■ **Activity 1**
In the talk page excerpt below, which article does Ealdgyth cite as having Chinese characters sprinkled throughout?
■ **Activity 2**
List all usernames that appear in timestamped signatures in the talk page excerpt, in chronological order.

+++ Extract provided

I see you were involved in a November 2015 ANI case. I invite you to the case request. --George Ho (talk) 18:23, 6 October 2016 (UTC)

Please comment on Talk:James Watson

 Done

The feedback request service is asking for participation in this request for comment on Talk:James Watson. Legobot (talk) 04:23, 10 October 2016 (UTC)

As you're more in touch with the MOS than I am...

Is the sprinkling of Chinese characters throughout articles, such as at Lu Yi (Tang dynasty), permitted? I run across these occasionally and have always wondered. Ealdgyth - Talk 16:08, 10 October 2016 (UTC)

@Ealdgyth: That's way too much. It should be done in the lead for the subject, and is often done with words (about which we have no article), but it need not be done for proper names mentioned in passing, most especially those about which we have articles (whose own leads give them in Chinese script). The purposes of including the Chinese script are a) search (find the article via the Chinese name), and (for words) b) specificity, since our transcription to things like ma is not precise (there are something like 8 Chinese words with different tonal pronunciations that can be rendered ma in roman script). I would raise this at MoS subpage for Chinese subjects and see if the guideline needs clarification (or raise it at the main MoS talk page if too few people respond at the subpage's talk page).  — SMcCandlish ¢ ≽ʌⱷ҅ʌ≼  19:43, 12 October 2016 (UTC)

++++++
+++ Record set

Simulation summary

According to DFT-LDA, C4H3F2N (Pbca) has an electron effective mass m* of 0.58 m_0.
At the DFT (PBEsol) level, Hg3PbS2Se2 (Pmm2) (Amm2 site ordering) shows an electron effective mass m* of 0.43 m_0.
According to N12, yttrium bismuth copper telluride (YBiCu2Te4) (P2/m) (remark: doubtful) has an electron effective mass m* of 0.52 m_0.
According to r2SCAN meta-GGA, copper cadmium scandium telluride (CuCd2ScTe4) (Ama2) has an electron effective mass m* of 0.98 m_0.
At the r²SCAN+rVV10 level, PbSnS2 (Amm2) (on the lattice of PbSnSe2) shows an electron effective mass m* of 0.20 m_0.
According to DFT (PBEsol), Cd5Hg3S7Te (Cm) (remark: doubtful: the gap is so narrow that the bands may be inverted) has an electron effective mass m* of 0.04 m_0.
According to HSE06 hybrid DFT, CTe2 (P4_2/mnm) has an electron effective mass m* of 0.57 m_0.
According to DFT (PBEsol), ordered MgGe0.5Si0.5O3 (Cc) has an electron effective mass m* of 0.41 m_0.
Simulation summary

## ordered CaRhFeAs1.5P0.5 (space group C2)
SevenNet-l3i5 (machine-learned potential) results
Voigt–Reuss–Hill shear modulus: 36.30 GPa
aggregate Young's modulus Y (VRH): 94.84 GPa
highest zone-center phonon frequency of the computed cell: 387.2 cm⁻¹
formation energy referenced to the I-4m2 phases of CaRhFeP2 and CaRhFeAs2: -8.539 meV atom⁻¹
Voigt-Reuss-Hill Poisson ratio ν_VRH: 0.306
polycrystalline P-wave velocity: 4.468 km s⁻¹

## Hf2SnS5Se (space group Cm)
rev-vdW-DF2 results
me*: 0.52 m_e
{"compound": "In6GaAs7", "space_group": "Cm", "system": "Te substituting for As (site 3 of 7), 1 in 21", "method": "TM", "calculated HOMO-LUMO gap [eV]": 0.000}
{"compound": "In₂Al₄N₅As", "space_group": "P3m1, no. 156", "system": "erbium on the indium site (site 2 of 2), 1/8 substitution", "method": "hybrid DFT (HSE06)", "calculated HOMO-LUMO gap [eV]": 0.000, "largest local spin magnetic moment μ_spin [μ_B]": 2.970}
{"compound": "Hf₂TiSnS₈", "space_group": "P3m1, no. 156", "system": "neutral sulfur monovacancy (site 4 of 8), 36 atoms/cell", "method": "HSE06+D3(BJ)", "calculated HOMO-LUMO gap [eV]": 0.324, "total spin moment per cell [μ_B]": 2, "largest local spin magnetic moment μ_spin [μ_B]": 0.548}
{"compound": "HfZr₂SnS₈", "space_group": "P3m1, no. 156", "system": "bromine on the sulfur site (site 1 of 8), 1/24 substitution", "method": "HSE06+D3(BJ)", "calculated HOMO-LUMO gap [eV]": 0.000}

++++++

■ **Expected output 1**
Lu Yi (Tang dynasty)

■ **Expected output 2**
George Ho, Legobot, Ealdgyth, SMcCandlish